No doubt reflecting feelings of many other couples in their situation, Mel said, “We had hoped getting married would give us more security, but instead we’re more in limbo than ever before.”

The Department of Justice rightly announced earlier this year that similarly situated same-sex couples in Michigan and Utah would have their marriages recognized as lawful, and they would be considered eligible for all relevant federal benefits. Speaking of such couples in Utah, Attorney General Eric Holder said, “These families should not be asked to endure uncertainty regarding their status as the litigation unfolds.”

Several months later, speaking of couples who married in Michigan before the district court’s ruling was stayed, Holder again stated, “[T]hese Michigan couples will not be asked to wait for further resolution in the courts before they may seek federal benefits to which they are entitled.”

Why is this no less true for the hundreds of same-sex couples who legally married in Indiana and Wisconsin?

In Michigan, the governor did make it clear that, while the state would not extend recognition to these couples while the legal challenge of the state’s marriage ban proceeded, the marriages that took place were lawful and cannot be taken away. Similar assurances have not come from officials in either Indiana or Wisconsin, but that is not what federal recognition should hinge on.

Marriages that same-sex couples in both states validly entered into have vested these couples with rights that the state and federal government must recognize. Attempting to retroactively strip these couples of their rights by refusing to recognize their marriages puts the government in conflict with the couples’ due process rights under the Constitution.

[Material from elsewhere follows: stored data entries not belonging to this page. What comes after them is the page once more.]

O 4.056 10.08 8.077
O 8.608 3.544 8.155
O 5.268 5.498 8.423
Sr 6.819 2.294 8.537
O 8.856 6.585 8.516
Si 4.189 11.56 8.616
Sr 4.278 7.819 8.772
O 2.772 4.5 8.99
Al 9.255 4.862 8.959
O 6.689 9.127 9.023
O 9.618 9.495 9.099
Sr 2.036 1.82 9.249
Ta 8.299 8.216 9.177
O 10.947 12.036 9.394
Si 4.292 4.831 9.508
Al 9.589 11.117 9.731
O 8.159 12.036 9.904
O 5.183 11.566 9.969
O 4.838 3.37 10.12
Al 6.053 10.166 10.468
O 8.181 2.145 10.675
O 8.725 4.832 10.707
O 4.146 5.981 10.657
O 8.201 8.05 11.01
O 5.046 8.82 10.976
Si 8.199 3.497 11.527
Sr 6.385 6.273 11.684
O 9.197 4.637 16.636
O 4.083 4.065 16.785
Al 5.361 5.18 17.203
Sr 2.241 2.366 17.294
O 6.738 4.158 17.352
O 10.75 9.459 17.352
Si 8.259 11.608 17.364
O 2.851 6.574 17.671
O 5.487 6.789 17.715
O 5.506 9.429 17.746
Al 5.228 11.138 17.67
Ta 3.943 8.135 17.834
Sr 7.637 8.133 17.762
O 6.74 12.059 17.858
Si 8.247 4.573 18.033
Sr 6.832 1.638 18.17
O 9.299 11.391 18.634
O 12.057 11.733 18.601
O 8.659 3.181 18.745
O 8.171 6 18.674
Al 10.843 10.454 18.779
O 3.406 8.975 19.498

A (11-20) slab (9 Al, 42 O, 6 Si, 9 Sr and 3 Ta atoms), relaxed in r2SCAN+rVV10 with the first 26 atoms held:
69
Lattice="4.9953 0 0 0 14.1998 0 0 0 27.3424" pbc="T T F"
Al 2.498 7.1 11.444
Sr 0 4.065 11.799
Sr 0 10.135 11.799
O 1.697 2.166 12.057
O 3.298 12.034 12.057
O 1.183 6.233 12.219
O 3.812 7.966 12.219
Sr 0 0 12.957
O 3.812 5.512 13.468
O 1.183 8.688 13.468
Si 2.349 2.367 13.552
O 3.947 2.367 13.552
Ta 0 7.1 13.552
O 1.049 11.833 13.552
Si 2.646 11.833 13.552
O 1.697 3.761 14.125
O 3.298 10.439 14.125
O 1.697 1.173 14.473
O 3.298 13.027 14.473
Al 2.498 5.275 14.605
Al 2.498 8.925 14.605
O 1.183 6.379 14.968
O 3.812 7.821 14.968
Al 2.498 0 15.543
Sr 0 3.035 15.898
Sr 0 11.165 15.898
Sr 0.012 3.14 8.025
O 3.461 5.089 8.01
O 1.53 9.112 8.008
Sr 4.982 11.066 8.023
O 3.945 1.056 8.14
O 1.009 13.174 8.095
Sr 4.994 7.102 8.848
Ta 4.99 0.002 9.279
O 1.199 1.625 9.423
Si 2.751 4.819 9.428
Si 2.242 9.383 9.425
O 3.786 12.579 9.419
O 1.141 4.88 9.462
O 3.852 9.323 9.457
O 1.68 10.821 10.044
O 3.312 3.382 10.051
Al 2.55 1.781 10.48
O 3.387 5.95 10.462
O 1.609 8.25 10.46
Al 2.447 12.418 10.491
O 3.829 0.705 10.919
O 1.159 13.493 10.903
O 3.364 5.037 16.185
O 1.643 9.187 16.158
O 3.588 0.983 16.592
O 1.395 13.313 16.622
Sr 0.021 7.355 16.917
O 3.94 9.474 17.455
Si 2.37 9.486 17.612
O 1.069 1.651 17.695
Si 2.974 4.883 17.747
O 3.922 12.692 17.686
Al 2.765 1.747 18.041
Ta 0.011 0.035 18.148
O 3.321 3.375 18.103
O 1.457 5.429 18.115
O 1.712 10.883 18.069
Al 2.236 12.5 18.051
O 1.798 8.279 18.612
O 3.746 6.019 18.695
Al 2.198 6.72 19.111
O 3.726 0.858 19.209
O 1.297 13.442 19.214

A (20-21) slab (18 Al, 84 O, 12 Si, 18 Sr and 6 Ta atoms), relaxed in r2SCAN+rVV10 with the first 46 atoms held:
138
Lattice="8.1983 0 0 4.0991 12.2564 0 0 0 34.1046" pbc="T T F"
Si 8.198 7.558 14.413
Sr 6.446 10.457 14.389
O 6.704 0.087 14.664
O 5.516 2.649 14.712
Al 5.153 0.938 14.85
O 2.766 2.564 14.83
Ta 4.099 4.031 14.809
Sr 7.604 4.031 14.809
O 2.766 5.497 14.788
Al 5.153 7.124 14.768
O 5.516 5.413 14.906
O 6.704 7.974 14.954
Si 8.198 0.503 15.205
Sr 10.545 9.861 15.229
O 4.015 8.058 15.723
O 9.119 7.399 15.764
O 4.672 11.42 15.964
O 8.198 1.805 16.131
Al 10.19 6.067 16.256
O 8.198 10.328 16.381
O 4.672 0.714 16.547
O 9.119 4.734 16.748
O 4.015 4.075 16.788
Sr 2.347 2.272 17.283
Si 8.198 11.63 17.306
O 6.704 4.159 17.557
O 5.516 6.72 17.605
Al 5.153 5.009 17.743
O 2.766 6.636 17.724
Ta 4.099 8.102 17.703
Sr 7.604 8.102 17.703
O 10.964 9.569 17.682
Al 5.153 11.196 17.662
O 5.516 9.485 17.8
O 6.704 12.046 17.848
Sr 6.446 1.676 18.122
Si 8.198 4.575 18.099
O 12.214 12.13 18.617
O 9.119 11.471 18.657
O 8.772 3.235 18.858
O 8.198 5.877 19.024
Al 10.19 10.138 19.149
O 4.099 2.144 19.275
O 4.672 4.785 19.441
O 9.119 8.806 19.642
O 4.015 8.147 19.682
O 0.478 0.633 7.784
O 4.072 10.104 8.026
O 8.6 3.59 8.124
O 4.769 5.478 8.127
Sr 6.817 2.274 8.454
O 8.883 6.603 8.52
Si 4.151 11.578 8.585
Sr 4.253 7.846 8.668
O 9.497 9.599 8.857
Al 9.166 4.886 9.022
O 6.624 9.041 9.018
Sr 2.003 1.833 9.179
Ta 8.303 8.249 9.155
O 10.889 12.076 9.272
O 2.613 4.428 9.453
Si 4.203 4.864 9.479
Al 9.51 11.172 9.672
O 8.086 12.171 9.815
O 4.971 3.476 10.019
O 5.122 11.556 9.972
Al 5.996 10.123 10.412
O 4.295 6.032 10.615
O 8.138 2.201 10.67
O 8.469 4.919 10.705
O 4.953 8.824 10.95
O 8.279 8.088 10.986
O 9.616 10.776 11.439
Si 8.134 3.539 11.537
Sr 6.437 6.302 11.711
Ta 3.912 0.079 11.819
O 5.404 1.33 11.828
O 2.595 1.406 11.833
Al 5.159 3.084 11.751
O 6.969 10.625 11.811
Sr 7.631 0.019 11.895
O 10.759 8.24 11.895
Al 9.276 9.147 12.037
O 6.686 3.85 12.235
Sr 2.372 5.702 12.264
Si 4.074 8.686 12.318
O 9.17 3.442 12.811
O 3.982 3.883 12.788
O 4.707 7.395 13.092
O 4.079 10.04 13.175
Al 1.956 2.079 13.365
O 8.224 6.29 13.452
O 8.708 8.957 13.665
O 0.909 0.713 13.837
O 8.185 12.241 13.763
Si 4.078 3.447 20.207
Sr 2.365 6.353 20.304
O 6.72 8.261 20.436
O 5.453 10.798 20.454
O 6.847 1.374 20.557
Al 9.193 3.101 20.608
Ta 12.181 12.117 20.643
O 2.577 3.88 20.674
Al 5.155 9.069 20.728
O 10.898 10.699 20.652
Sr 7.596 12.157 20.659
Sr 6.431 5.765 20.846
O 1.348 1.38 21.002
Si 8.216 8.644 21.007
O 8.076 4.028 21.499
O 4.949 3.262 21.557
O 8.869 7.384 21.783
O 8.187 9.963 21.91
Al 6.038 1.959 22.073
O 4.049 6.337 22.187
O 5.072 0.526 22.465
O 4.779 8.917 22.458
O 12.222 12.196 22.596
Al 1.233 1.141 22.876
O 6.762 5.554 23.028
O 2.593 0.089 23.176
Si 4.162 7.56 23.224
Sr 10.384 10.543 23.182
O 6.89 2.561 23.436
O 1.322 2.731 23.522
Al 9.336 7.089 23.508
Sr 3.496 4.048 23.591
Ta 8.008 4.105 23.59
O 9.609 5.377 23.58
O 10.847 8.032 23.714
Si 4.092 0.497 23.856
Sr 6.803 9.839 23.993
O 7.962 7.698 24.426
O 4.055 1.934 24.476
Al 6.736 6.417 24.54
O 5.169 7.283 24.497
O 8.61 11.372 24.584
O 7.397 4.903 25.24

A (01-11) slab (9 Al, 42 O, 6 Si, 9 Sr and 3 Ta atoms), relaxed in r2SCAN+rVV10 with the first 25 atoms held:
69
Lattice="8.1983 0 0 -4.0991 8.6811 0 0 0 27.5727" pbc="T T F"
O 6.781 2.965 11.702
O 1.333 2.846 11.785
Sr 1.752 0.392 12.066
O 4.099 7.081 12.185
Al 2.107 4.312 12.362
O 4.099 1.542 12.539
Sr 1.752 8.231 12.658
O 1.333 5.777 12.939
O -1.417 5.658 13.022
Al -1.054 2.819 13.412
O 7.625 1.12 13.628
O 3.178 3.813 13.692
Si 4.099 2.461 13.845
O 5.594 3.001 14.263
O 0.084 3.77 14.351
Ta 0 5.749 14.405
Sr 4.694 5.749 14.405
O 0.084 7.728 14.459
O -2.605 8.496 14.546
Si 0 0.355 14.964
O 3.178 7.684 15.118
O 3.526 1.696 15.181
Al -1.054 8.679 15.397
O -1.417 5.84 15.787
O 1.333 5.721 15.871
O -3.777 8.635 7.911
Sr -2.617 6.146 7.959
O 4.008 4.553 8.099
O -0.142 6.932 8.405
Sr 1.832 5.177 8.493
Al 1.343 1.078 8.795
O 1.347 2.808 8.875
O -1.445 3.061 8.976
Al 3.173 8.57 9.199
O 2.944 0.598 9.301
O 5.547 0.199 9.482
Si -0.014 8.098 9.481
Sr 4.456 2.87 9.686
O 3.287 6.893 9.686
O 0.124 0.918 10.229
Ta -0.153 3.042 10.26
O -2.542 5.905 10.427
O 0.192 4.924 10.476
Si 4.098 6.144 10.892
O -0.318 7.57 11.048
O 3.328 4.732 11.132
Al -0.987 5.926 11.29
Sr 1.768 3.286 15.92
O 0.024 1.284 16.295
Al 2.102 7.164 16.483
Sr 5.816 2.227 16.714
O -1.5 8.591 17.093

Following the district court decision in Wisconsin in June, members of that state’s congressional delegation sent Attorney General Holder a letter asking that same-sex couples who legally married have their marriages recognized for all federal purposes. The ACLU of Indiana sent a similar letter to Holder in July. DOJ still has not said one way or the other how it intends to treat these couples.

Thursday’s decision from the 7th Circuit was certainly reason for celebration, but it is not the end of the road for the legal challenges to Indiana’s and Wisconsin’s marriage bans. While that moves forward, potentially ending at the Supreme Court, the federal government should act now to ensure that families like those of Mel, Amber, and their new baby aren’t left in limbo in the meantime and therefore denied the security the federal government accords the marriages of same-sex couples in Utah and Michigan.